The classical harmonic oscillator is specified by a mass m, and a spring constant k. Both the mass and the string constant are assumed to be positive.

• m : ℝ

  The mass of the harmonic Oscillator.

• k : ℝ

  The spring constant of the harmonic oscillator.

• m_pos : 0 < self.m
• k_pos : 0 < self.k

@[simp]

theorem ClassicalMechanics.HarmonicOscillator.k_neq_zero (S : HarmonicOscillator) : S.k ≠ 0

@[simp]

theorem ClassicalMechanics.HarmonicOscillator.m_neq_zero (S : HarmonicOscillator) : S.m ≠ 0

noncomputable def ClassicalMechanics.HarmonicOscillator.ω (S : HarmonicOscillator) : ℝ

The angular frequence of the classical harmonic osscilator, ω, is defined as √(k/m).

Equations

• S.ω = √(S.k / S.m)

@[simp]

theorem ClassicalMechanics.HarmonicOscillator.ω_pos (S : HarmonicOscillator) : 0 < S.ω

The angular frequence of the classical harmonic osscilator is positive.

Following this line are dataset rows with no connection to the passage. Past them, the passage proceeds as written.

[Se(OH)3]⁺(aq), trig. pyramidal, 2S + 1 = 1; ωB97M-V/SMD//B3LYP-D4 with no outer waters; lowest Wiberg bond order from Se to hydroxide: 0.89; highest Wiberg bond order from Se to hydroxide: 0.93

Simulation summary

Q: What does EAM (force field) give for the (11-20) surface of TiAl (space group #187) (7.2 Å thick film)?
A: The E_surf is 1.3 J m-2.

Simulation summary

Calculations on CaMnHf$_2$N$_4$ (Cmcm) with r2SCAN yield a calculated band gap with spin-orbit coupling of 0.00 eV. Calculations on Sr$_2$MnPt$_2$ (Immm) with r2SCAN yield a calculated band gap with spin-orbit coupling of 0.00 eV.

theorem ClassicalMechanics.HarmonicOscillator.ω_sq (S : HarmonicOscillator) : S.ω ^ 2 = S.k / S.m

The square of the angular frequence of the classical harmonic osscilator is equal to k/m.

@[simp]

theorem ClassicalMechanics.HarmonicOscillator.ω_neq_zero (S : HarmonicOscillator) : S.ω ≠ 0

The angular frequence of the classical harmonic osscilator is not equal to zero.

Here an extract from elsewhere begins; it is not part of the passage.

{"compound": "amorphous InGaZnO4 of low density (4.75 g/cm³)", "system": "Ga atom (bonded to 4 O; 3.39 Å from the defect) at interstitial H (charge +1; as a hydroxyl; nearest metals Zn at 2.4 Å, Ga at 2.5 Å, Ga at 2.6 Å, In at 2.8 Å and In at 3.0 Å)", "method": "LAK on r2SCAN geometries", "remark": "such values missed their lab check; a learned potential made the glass; includes a lasting rearrangement of the glass", "quadrupole coupling C_Q of ⁷¹Ga [MHz]": 13.7}
{"compound": "F-covered α-cristobalite SiO2(101) (F coverage = 4.9 nm⁻²)", "system": "C atom (bonded to H, N and C; one of 2 alike) of intact adsorbed pyridine, surface coverage 0.61 nm⁻²", "method": "r2SCAN on r2SCAN+rVV10 geometries", "Bader charge of C (ground state) [e]": 0.43, "Bader charge of C (with the core hole, counting its charge) [e]": -0.70, "adsorbate's gain of Bader electrons with the core hole (which overstates the charge transfer)": 0.09}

theorem ClassicalMechanics.HarmonicOscillator.inverse_ω_sq (S : HarmonicOscillator) : (S.ω ^ 2)⁻¹ = S.m / S.k

The inverse of the square of the angular frequence of the classical harmonic osscilator is m/k.

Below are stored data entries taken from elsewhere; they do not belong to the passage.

{"formula": "Ag1 Cl6 Cs2 Ir1", "sg": "P-3m1", "xc": "r2SCAN meta-GGA", "min. optical phonon freq. at Γ (imag. as negative) [cm^-1]": 40.32, "direction-averaged optical dielectric constant": 3.034, "mean long-wavelength refractive index": 1.742, "extraordinary minus ordinary refractive index": 0.085}
{"formula": "antifluorite Mg2Si", "case": "+2% (001) biaxial strain", "xc": "r2SCAN meta-GGA", "remark": "without LO-TO splitting", "top zone-centre optical mode [cm^-1]": 274, "experiment": "unstrained Mg2Si (Fm-3m): highest zone-centre phonon = 266.9 cm⁻¹ (300 K, infrared-active TO mode)"}
{"formula": "ordered MoSn1.5Ge0.5", "sg": "Fmm2", "case": "in the Mo2Sn3Pb lattice", "xc": "HSE06 hybrid DFT", "remark": "without LO-TO splitting", "top zone-centre optical mode [cm^-1]": 219}
{"formula": "Mn4 Pt1 Ta1", "sg": "F-43m", "xc": "DFT (PBEsol)", "min. optical phonon freq. at Γ (imag. as negative) [cm^-1]": 126.6}
{"formula": "Al1 B8 Cd2 Ta1", "sg": "P6/mmm", "case": "in the Mg2TaAlB8 lattice", "xc": "r2SCAN meta-GGA", "mean distance to the closest neighbouring atom [Å]": 1.983, "⟨d⟩ from the Cd site to its 12 NNs [Å]": 2.587}
{"formula": "Ge1 Nb1 Rh1", "sg": "F-43m", "case": "+1% [110] uniaxial strain", "xc": "DFT (PBEsol)", "remark": "without LO-TO splitting", "top zone-centre optical mode [cm^-1]": 248}
{"formula": "Al3 Hg3 O2 S1 Sb3", "sg": "Cm", "xc": "r2SCAN meta-GGA", "effective mass of electrons [m₀]": 0.25}
{"formula": "MgSbO2F", "sg": "P21/m", "xc": "r²SCAN+rVV10", "volume [Å^3/atom]": 13}
{"formula": "K2SnTaO6", "sg": "Fm-3m", "xc": "SevenNet-l3i5 (machine-learned potential)", "shear modulus (VRH average) [GPa]": 74.52, "isotropic Young's modulus in the Voigt–Reuss–Hill (VRH) scheme [GPa]": 192.7, "elastic tensor component C11 [GPa]": 292.6, "elastic tensor component C12 [GPa]": 86.27, "elastic tensor component C44 [GPa]": 59.81, "Poisson's ratio (Voigt–Reuss–Hill average)": 0.293}
{"formula": "F4 Si1", "sg": "I-43m", "xc": "HSE06+D3", "calculated energy gap [eV]": 10.2}
{"formula": "Cr1 Ni5", "sg": "Cmmm", "xc": "PBEsol+DMFT", "max. long-lived d moment (PM state) [μ_B]": 1.611, "largest equal-time local magnetic moment of any d shell [μ_B]": 2.566, "quasiparticle mass renormalization": 2.166}
{"formula": "BaAs2P", "sg": "C2/m", "xc": "HSE06 hybrid DFT", "remark": "doubtful: it includes the strain energy of another functional's geometry", "formation energy per atom [eV/atom]": -0.8}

noncomputable def ClassicalMechanics.HarmonicOscillator.kineticEnergy (S : HarmonicOscillator) (x : ℝ → ℝ) : ℝ → ℝ

The kinetic energy of the harmonic oscillator is 1/2 m (dx/dt) ^ 2.

Equations

• S.kineticEnergy x t = 1 / 2 * S.m * deriv x t ^ 2

noncomputable def ClassicalMechanics.HarmonicOscillator.potentialEnergy (S : HarmonicOscillator) (x : ℝ → ℝ) : ℝ → ℝ

The potential energy of the harmonic oscillator is 1/2 k x ^ 2

Equations

• S.potentialEnergy x t = 1 / 2 * S.k * x t ^ 2

noncomputable def ClassicalMechanics.HarmonicOscillator.energy (S : HarmonicOscillator) (x : ℝ → ℝ) : ℝ → ℝ

The energy of the harmonic oscillator is the kinetic energy plus the potential energy.

Equations

• S.energy x t = S.kineticEnergy x t + S.potentialEnergy x t

noncomputable def ClassicalMechanics.HarmonicOscillator.lagrangian (S : HarmonicOscillator) (x : ℝ → ℝ) : ℝ → ℝ

The lagrangian of the harmonic oscillator is the kinetic energy minus the potential energy.

Equations

• S.lagrangian x t = S.kineticEnergy x t - S.potentialEnergy x t

theorem ClassicalMechanics.HarmonicOscillator.lagrangian_parity (S : HarmonicOscillator) (x : ℝ → ℝ) (hx : Differentiable ℝ x) : S.lagrangian (-x) = S.lagrangian x

The lagrangian of the classical harmonic oscillator obeys the condition

lagrangian S (- x) = lagrangian S x.